[Given text]:
▼▼▼
It is fair to say that the words 'Hackney', 'food' and 'craft beer' will make some swoon and others...well...sick. But this pub is everything that a modern London boozer should be - and an extremely refreshing antidote to the widely-held belief gentrification is a bad thing for traditional pubs.
Why? Because as soon as you walk through the door, you sense this isn't a typical Hackney hipster pub. Instead, you are greeted by that oddest of things - old school locals, who are drinking not obscure bottled IPAs, but Guinness and continental lagers, which some hipsters may forget is still the nation's favourite beer. And yet the creative industry types are also there - downing the excellent Redchurch Brewery's Bethnal Pale Ale. A full collection of Meantime taps - including Yakima Red and Pale Ale - and some bottled wild and fruity beers are also being served, alongside a good stocking of red and white wines. This is drinks harmony in action.
In fact, the pub is so low key in its foodie credentials that you are tempted to think you have entered the wrong establishment. When I arrived at 530pm there were no tables set and no sign of a menu. It was only when I approached a member of staff that I was presented with two slips of paper and led to a table, where a knife and fork and a tiny beaker for water was promtly set up.
My dining companion - a civil servant who will go by the name Mr Tucker - was equally impressed by the pub's traditional...well...pub atmosphere and furnishings.
All the wood panels and etched glass have remained. The leather booths and dark wooden tables and chairs are perfect and have enough of a distressed element to fit into the overall look. There is even a footswitch for the release of water into the basin in the Gent's. 'Not one of those for exposed brickwork, neon lights and concrete, eh?', Mr Tucker said. For once the history of a pub was being kept against the desire to strip out and move towards a generic Brooklyn-style bar.
▲▲▲
[Assignment]:
According to the pub review above, what are the old school locals drinking?

[Information provided]:
▼▼▼
## isolated neutral Rh–W diatomic system, lowest-energy state found, with respect to the isolated atoms
scalar-relativistic MP2 results
remark: not checked against measurements; lacks spin-orbit coupling, which matters here
interaction energy (1.1 Å apart): 132.6 eV
interaction energy (1.2 Å apart): 77.95 eV
interaction energy (1.3 Å apart): 44.12 eV
interaction energy (1.4 Å apart): 23.29 eV

## isolated neutral Fe–Ge diatomic system, lowest-energy state found, with respect to the isolated atoms
scalar-relativistic MP2 results
remark: not checked against measurements; less sure, as one determinant describes the pair poorly
interaction energy (1.1 Å apart): 58.17 eV
interaction energy (1.2 Å apart): 35.37 eV
interaction energy (1.5 Å apart): 8.934 eV
interaction energy (1.6 Å apart): 5.064 eV

## isolated neutral H–Re diatomic system, lowest-energy state found, with respect to the isolated atoms
scalar-relativistic MP2 results
remark: not checked against measurements
interaction energy (0.3 Å apart): 503.0 eV
interaction energy (0.35 Å apart): 345.9 eV
interaction energy (0.4 Å apart): 245.7 eV

## isolated neutral Sr–Pb diatomic system, lowest-energy state found, with respect to the isolated atoms
scalar-relativistic MP2 results
remark: not checked against measurements
interaction energy (1 Å apart): 285.5 eV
▲▲▲
[Result of this exercise]:
Guinness and continental lagers.